For the second game in a row, Virginia Cavaliers basketball faces a team that is almost entirely rebuilt from last year’s team. The George Washington Colonials lost their top three scorers from last year and four of the top six. They had only finished 196th in the country in offensive efficiency, so perhaps the impact will not be as dramatically felt as it otherwise could be.
Among the losses was Jair Bolden, who transferred to South Carolina after being the second-leading scorer and leading GW in assists last season. Then again, he was shooting under 37% from the field, and there’s really no way you can be an asset to your team shooting that poorly, especially with a usage rate of 22%. So again, maybe it’s not a dramatic loss.
Still, the Colonials are 0-2 already, with a couple of home losses to low-major teams. On Tuesday against Stony Brook, GW scored the first 22 points of the game…and managed to lose. That’s not easy to do. They made just 16-of-34 from the FT line and allowed Stony Brook to grab 40% of their own misses. That’s how you blow a big lead.
Then on Thursday, GW lost at home to the Siena Saints. Again, they allowed offensive boards on 40% of misses, and struggled from the charity stripe (7/13). This time, though, they at least shot the ball well from outside, making 8-of-18 from 3-point land. There was no 22-0 start in this one, as Siena took over late in the first half and never trailed again.
Virginia, as you probably know, is coming off a blowout win over Towson. Virginia also struggled with rebounds and FT shooting. The Cavaliers allowed 12 offensive boards (33%) and shot just 11-of-18 from the stripe (61%). It is imperative that both of things get better before the competition improves.
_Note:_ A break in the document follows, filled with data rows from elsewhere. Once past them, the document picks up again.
Hf 7.489 3.613 25.172
O 10.987 3.084 25.416
O 1.373 5.483 25.623
O 6.567 1.677 25.706
Hf 4.531 2.203 25.885
O 2.704 3.014 26.053
O 5.577 4.018 26.083
Hf 2.148 7.319 26.167
O 3.708 8.775 26.187
O 6.694 6.271 26.478
O 3.752 6.027 26.665
O 8.595 9.767 26.679
O 9.78 5.992 26.767
Hf 6.81 -0.249 26.913
Hf 8.291 7.586 26.941
Hf 10.514 10.418 26.949
O 1.447 0.777 27.01
O 1.272 9.118 27.028
O 7.986 3.754 27.063
Hf 3.011 10.474 27.064
O 9.916 1.452 27.184
Hf 0.93 2.716 27.312
O 4.681 0.886 27.512
O 6.49 8.811 27.714
Hf 6.501 4.914 28.048
O 1.931 6.897 28.228
O 9.965 7.94 28.18
O 7.259 1.128 28.347
O 10.38 3.91 28.362
Hf 8.867 2.491 28.533
O 2.235 3.785 28.477
O 4.898 3.658 28.605
Hf 3.368 5.469 28.647
O 8.014 6.168 28.707
Hf 9.946 5.852 28.908
O 5.215 6.382 29.004
O 2.762 9.713 29.024
O 10.612 10.33 29.033
Hf 0.825 8.508 29.135
Hf 5.591 1.874 29.359
O 0.917 1.864 29.51
Hf 5.763 8.321 29.546
O 7.29 3.464 29.561
O 5.401 10.472 29.814
O 3.725 1.498 30.059
O 11.057 6.934 30.277
O 9.266 1.871 30.43
Hf 2.353 2.962 30.356
O 2.9 5.107 30.538
O 7.378 8.195 30.529
Hf 10.893 0.485 30.741
Hf 3.6 10.351 30.675
O 9.53 4.655 30.902
O 0.916 9.355 31.046
O 4.4 8.459 31.05
O 5.849 2.492 31.399
Hf 7.923 3.233 31.548
O 1.943 0.849 31.765
O 1.053 3.682 31.812
Si 10.573 4.494 32.116
Si 7.704 8.4 32.097
O 3.501 3.375 32.23
O 7.072 4.918 32.237
Hf 11.156 7.86 32.294
O 9.878 0.085 32.437
O 2.387 7.205 32.422
O 9.165 7.842 32.373
O 7.453 9.949 32.467
Hf 2.509 5.177 32.609
Si 4.829 2.592 32.672
O 7.806 1.703 32.8
O 11.227 5.806 32.784
O 6.496 7.584 32.917
O 3.21 9.829 32.863
Si 8.404 0.239 33.076
Si 2.746 0.467 33.148
O 4.257 1.113 33.057
O 4.72 5.934 33.099
Hf 4.05 7.943 33.113
O 9.76 3.573 33.222
Si 6.369 5.931 33.244
O 5.436 3.31 34.011
O 11.2 8.702 34.099
O 1.925 0.771 34.472
O 2.432 5.171 34.579
O 8.263 0.047 34.703
O 7.179 5.829 34.664
Si 9.978 3.419 34.876
O 3.415 7.589 34.982
O 11.505 2.874 35.232
O 8.794 2.488 35.434
O 9.634 4.895 35.43
O 9.259 7.453 35.418
O 3.488 2.531 35.509
Si 5.115 2.782 35.532
Si 10.762 8.115 35.523
Si 1.954 1.952 35.588
Si 8.486 6.043 35.612
Si 2.439 6.424 35.593
Si 7.806 1.221 35.709
O 6.194 1.552 35.676
O 11.823 6.956 35.903
O 5.451 3.769 36.798
O 10.817 9.189 36.783
O 1.86 1.259 37.057
O 2.853 5.843 37.068
O 7.875 5.963 37.123
O 8.123 0.746 37.219
H 5.803 9.569 37.249
H 10.722 3.631 37.35
O 4.031 7.896 37.989

A periodic cell (Ge22H4Hf33NO130Si99, net moment 1 μB), relaxed in r2SCAN:
289
Lattice="10.8885 0 0 0 10.8885 0 1.0626 -0.3853 38.1647" pbc="T T T"
O 2.806 2.805 0.087
O 8.276 8.172 0.131
Si 4.018 3.896 0.229
Si 9.448 9.301 0.204
Si 1.564 1.781 0.335
Si 1.967 7.089 0.304
Si 4.034 9.426 0.294
Si 7.175 7.012 0.404
Si 7.469 1.834 0.503
Si 9.107 3.605 0.499
Si 0.21 8.17 1.512
Ge 2.794 0.095 1.558
Si 8.485 0.081 1.646
Si 5.639 2.814 1.623
Si 3.039 5.54 1.65
Ge 5.556 8.212 1.635
Ge 8.268 5.426 1.745
Ge 10.923 2.786 1.771
Si 4.251 1.421 2.957
Ge 1.52 4.246 3.007
Si 9.767 6.828 2.976
Si 1.482 9.562 2.983
Ge 6.983 9.647 2.98
Si 4.301 6.845 3.122
Si 9.732 1.33 3.187
Si 6.874 4.137 3.15
Si 5.58 0.088 4.38
Si 8.301 2.748 4.434
Ge 2.881 2.773 4.385
Si 0.159 5.541 4.442
Si 2.878 8.243 4.379
Ge 8.362 8.196 4.369
Si 0.221 -0.007 4.49
Si 5.613 5.523 4.539
Si 1.529 1.409 5.846
Si 6.944 1.4 5.774
Si 4.225 4.139 5.798
Si 9.678 4.135 5.785
Si 1.527 6.891 5.752
Si 4.246 9.61 5.774
Si 9.701 9.558 5.794
Si 6.996 6.888 5.865
Ge 8.32 0.037 7.172
Si 2.937 0.091 7.194
Ge 5.579 2.75 7.163
Si 10.997 2.764 7.193
Ge 2.864 5.52 7.155
Si 8.361 5.501 7.194
Ge 11.034 8.181 7.175
Si 5.623 8.298 7.196
Si 1.475 4.147 8.519
Si 4.264 6.897 8.508
Ge 1.523 9.611 8.545
Si 4.274 1.413 8.626
Si 9.636 1.408 8.615
Ge 6.958 4.139 8.577
Si 9.679 6.84 8.601
Si 6.97 9.634 8.65
Si 11.008 0.039 9.937
Si 2.88 2.839 9.863
Si 11.048 5.475 9.937
Si 5.58 5.551 9.891
Ge 2.92 8.215 9.949
Si 8.324 8.21 9.965
Si 5.674 0.155 10.083
Ge 8.21 2.7 10.098
Si 1.57 1.411 11.142
Si 4.163 4.275 11.207
Si 9.684 4.112 11.27
Si 1.52 6.832 11.297
Si 6.956 6.815 11.287
Si 4.358 9.566 11.285
Si 9.668 9.568 11.359
Si 6.878 1.445 11.792
Ge 3.066 0.197 12.519
Ge 11.054 2.666 12.532
Ge 8.217 5.339 12.671
Si 2.921 5.577 12.697
Ge 5.67 8.184 12.743
Si 11.073 8.19 12.662
Si 8.359 -0.058 12.897
N 6.016 2.319 13.161
Si 1.715 9.587 13.824
Ge 1.57 4.058 13.881
Si 4.626 1.457 13.967
Si 6.845 3.721 14.036
Si 9.707 6.765 14.001
Si 9.857 1.295 14.091
Si 4.238 6.891 14.178
Ge 7.036 9.429 14.397
Si 2.849 2.552 15.128
Si 10.877 5.165 15.202
Si 0.706 0.197 15.25
Si 8.692 2.883 15.304
Si 5.777 5.544 15.345
Si 3.302 8.782 15.345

GW ranked 301st last year in 3-point shooting, at just 32%. In the opener, they shot 6-of-20, at home no less. As mentioned, the shooting was better on Thursday, but they still aren’t a strong outside shooting team. You simply aren’t going to beat the Pack Line without making some outside shots. GW certainly has some guys who will fire it up from outside, but they aren’t truly shooters.
Despite a large roster overhaul, this isn’t really a young team. On the inside, they’re led by 6’8” 250 lb junior Arnaldo Toro. He can shoot it a little bit, but he’s also strong on the interior and on the glass. He has a tendency to get frustrated if he can’t get things going inside, so he’ll move outside and start jacking up jumpers. He’s under 25% for his career from behind the arc, taking around one per game. Toro shot 77% from the FT line last year but is just 2-of-8 so far this year.
In the frontcourt with Toro, the Colonials have Illinois transfer D.J. Williams, a 6’7” 215 pounder who can score both off the bounce and with a jumper. He was a top-100 recruit but didn’t play much for the Illini. He’s also a solid defender, but simply plays too weak to have a big impact. He didn’t play in the opener, and I don’t know why. In his stead was freshman Mezie Offurum. Offurum is similar, though he’s more willing to bang inside and works the glass well. He saw only seven minutes against Siena after leading the team with 40 minutes played in the opener.
Other than Toro, this is a perimeter heavy team. They start three guards and almost always have three on the floor. Sophomore guard Terry Nolan is the top returning scorer, and he shot just 31% from three. He is 6-of-14 so far this year. Figure on him matching up with Kyle Guy most of the game. Charleston Southern transfer Armel Potter is the PG and had a game high 21 points in the opener. He was 0-of-3 from downtown, but is 9-of-18 so far on 2s and finds a way to get to the stripe. In two years at CSU, he shot about 32% from three on over 200 attempts. He’ll take the shot. But that doesn’t make him a shooter. He’ll match up with Jerome, whose length will bother the 6’1” PG. That leaves Hunter on 6’3” wing Justin Mazzulla. Mazzulla is a physical player and he’s shown improvement in his shooting early this year. He’s just too small for Hunter, who could have a big game.
Considering the success Tony had with his small-ball lineups against Towson, figure on seeing a lot more of that. Braxton Key was the fifth starter on Tuesday and there’s no reason for that to change. He’s too strong for D.J. Williams to contain. Similarly, Jack Salt is a tough matchup for Toro inside, who is used to have a strength advantage. Toro isn’t the quick leaper that Towson’s Dennis Tunstall was. Tunstall had 5 offensive rebounds, though Salt wasn’t in the game for all of them. Keeping Toro off the glass will make it very difficult for GW to score points.
The three GW guards are 6’1”, 6’2” and 6’3”. How are they going to match up with 6’7” DeAndre Hunter or 6’5” Ty Jerome? And Williams against Key is also a mismatch in favor of the Hoos. And a team with nobody taller than 6’9” isn’t going to be able to stop 7-foot Jay Huff.
GW has had some very strong basketball teams over the years. When this game was scheduled, it seemed like a good early season test for Virginia. That hasn’t worked out. The Colonials might be worse than Towson and this game could get ugly. Pack Line Pledgers, get your checkbooks ready.